- [Problem to solve]: Please explain, in one to three sentences, why the writer of the monitor advice below ruled out the Dell 2707WFP and the Samsung 275T for personal use.

You may find you can use a 37" just fine for everything! If not you could get a cheap 19"-22" 2nd monitor just for browsing, using Word etc. There is a lot of subjective personal preference involved here.

If you are not overly concerned about input lag check out the Dell 2707WFP & the Samsung 275T (personally I ruled out these screens due to 40ms+ reported input lag) Some more info about lag here:

re: 30" 2560x1600 - it is possible to have the PC do the scaling of TV/film but it is a lot of scaling to do & the image quality will suffer as a result.

The 30" monitors only support 1280x800 or 2560x1600. Nvidia graphics card drivers will let you scale games. For example you play the game rendering at 1680x1050, but the graphics card can scale this up & output 2560x1600 which the monitor can use. (This is not the same as rendering the game in 2560x1200)

- [Dataset content]:

[11.716736, 5.878575, 4.069573], [5.992199, 5.79708, 4.099644], [2.974417, 0.004941, 4.434122], [8.240422, 4.802773, 14.604713], [4.766655, 0.321868, 14.675693], [7.086001, -1.468764, 14.696874], [9.46995, -3.221289, 14.722392], [5.968219, 6.660523, 14.932697], [10.349531, 5.233321, 12.644867], [6.866204, 0.537863, 12.682087], [6.199495, 4.641957, 12.70238], [2.731344, -0.07411, 12.66736], [5.036932, -1.786644, 12.708713], [6.557705, 2.590613, 10.616662], [5.975278, 6.661927, 10.622503], [8.296324, 4.928824, 10.649591], [4.815015, 0.255822, 10.633986], [7.147573, -1.490088, 10.64163], [2.800225, -0.006184, 8.650779], [5.175024, -1.795736, 8.567166], [10.37337, 5.26549, 8.556286], [6.863032, 0.502795, 8.578767], [6.256527, 4.644042, 8.551795], [4.832741, 0.302168, 6.569768], [7.266014, -1.472344, 6.243248], [3.736213, 8.367964, 6.601691], [6.057572, 6.751842, 6.608579], [8.291899, 4.903741, 6.533681], [6.4468, -2.008813, 16.598139]]}}], "run_times": ["r²SCAN equation of state in the DFT code (1 atoms): 14 s on 16 vCPUs (Intel Xeon).", "vibrations with the learned potential PET-OMat (108 atoms): 68 s on 16 vCPUs (Intel Xeon).", "search for sites, and vibrations, with the learned potential PET-OMat, 4 runs (96 to 108 atoms): 198 to 334 s each on 16 vCPUs (AMD EPYC).", "r²SCAN relaxation, 8 runs (96 to 109 atoms): 155 to 459 s each on 16 vCPUs (AMD EPYC, Intel Xeon).", "search for the boundary's structure with the learned potential PET-OMat, 3 runs (96 to 100 atoms): 54 to 71 s each on 16 vCPUs (AMD EPYC, Intel Xeon).", "r²SCAN relaxation, 7 runs (96 to 101 atoms): 173 to 922 s each on 60 vCPUs (AMD EPYC)."]}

- [Answer space]: The writer ruled out those two screens because of their reported input lag of 40ms or more.